Surely the fate of human beings is like that of the animals; the same fate awaits them both: As one dies, so dies the other. All have the same breath; humans have no advantage over animals. Everything is meaningless (Ecclesiastes 3:19).
You don’t get very far in the Gospels without reading about demons. They were (are) horrid creatures intent on destroying lives. They caused people to lose all inhibitions, reject normalcy, spit in the face of convention, frighten and threaten others with impunity and hurt themselves physically. No one wanted a demon, and no one wanted to be around anyone who had one. If you had a demon, what you really wanted was for someone to put you out of your misery.
Though the Gospels do not elaborate, Mary Magdalene was once possessed by seven of these creatures. I can’t imagine her pain. But Jesus cast them out (Luke 8:2; Mark 16:9) and for that, Mary would be forever grateful. She traveled with the disciples and supported them out of her own pocket. On Friday she stood with Jesus’ mother at the cross. On Sunday, she was there at the grave. The man who had given her life back was gone – murdered! What anger she must have felt that Sunday morning! What emptiness! What lostness! Everything was meaningless.
But not quite.
While mourning the death of her savior and the cruel (seeming) theft of his body (or so it seemed), Jesus appeared. She was so lost in the abyss of her own grief she didn’t even recognize him until he said her name: “Mary!” And then, her life was changed again. Weeping had filled her night, but joy had come in the morning.

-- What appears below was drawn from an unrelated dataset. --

Simulation summary

At the PET-MAD-S 1.6 (machine-learned potential) level, GeBi2Te4 (R-3m) shows an energy of formation of 0.01 eV per atom. As measured, it has a formation enthalpy of -149.8 kJ/mol (powder, 298 K, EMF of concentration cells). According to r²SCAN, cerium hexaboride (CeB<sub>6</sub>) (Pm-3m) (uniaxial [111] strain of +1%) has a lowest optical phonon at the zone centre (negative if imaginary) of 172.1 cm⁻¹. At the PBE level, LiMnAsO4 (I-4) (+0.8% uniaxial strain along [001]) shows a volume of 14.1 Å³ per atom. According to PBEsol, Sr<sub>2</sub>TiMnO<sub>6</sub> (P4/mmm) (pressurized to 4 GPa) (remark: not the ground state; doubtful) has a density of states within about 0.2 eV of the Fermi level of 0.081 states/eV per atom and a spin polarisation near the Fermi level of 97.50 %. At the r2SCAN+rVV10 level, ZrTiCo<sub>2</sub>Bi<sub>2</sub> (P-4m2) shows a theoretical smallest direct gap of 1.098 eV. According to HSE06, HgCd<sub>7</sub>S<sub>6</sub>Te<sub>2</sub> (P3m1) has a theoretical band gap of 0.40 eV. According to PET-OMat-S (machine-learned potential), Al2Cu (P-3m1) (+1% biaxial strain in the (0001) plane) has a volume of 14.9 Å³ per atom. Measurements on unstrained Al2Cu (I4/mcm) find a volume of 14.96 Å³/atom (diffraction). According to HSE06@PBE, Li<sub>6</sub>O<sub>2</sub>ClBr (P4/mmm) ((001) plane strained biaxially by +1%) has a theoretical smallest direct gap of 6.164 eV.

It’s tempting when life tumbles in to give in to the same despair of Solomon: “Everything is meaningless.” But Solomon was wrong. The resurrected Lord assures us none of our afflictions have to have the last word. Perhaps that’s why Paul called them “light” and “momentary” (2 Corinthians 4:17). There is the resurrection. And once that becomes real to you, life is anything but meaningless.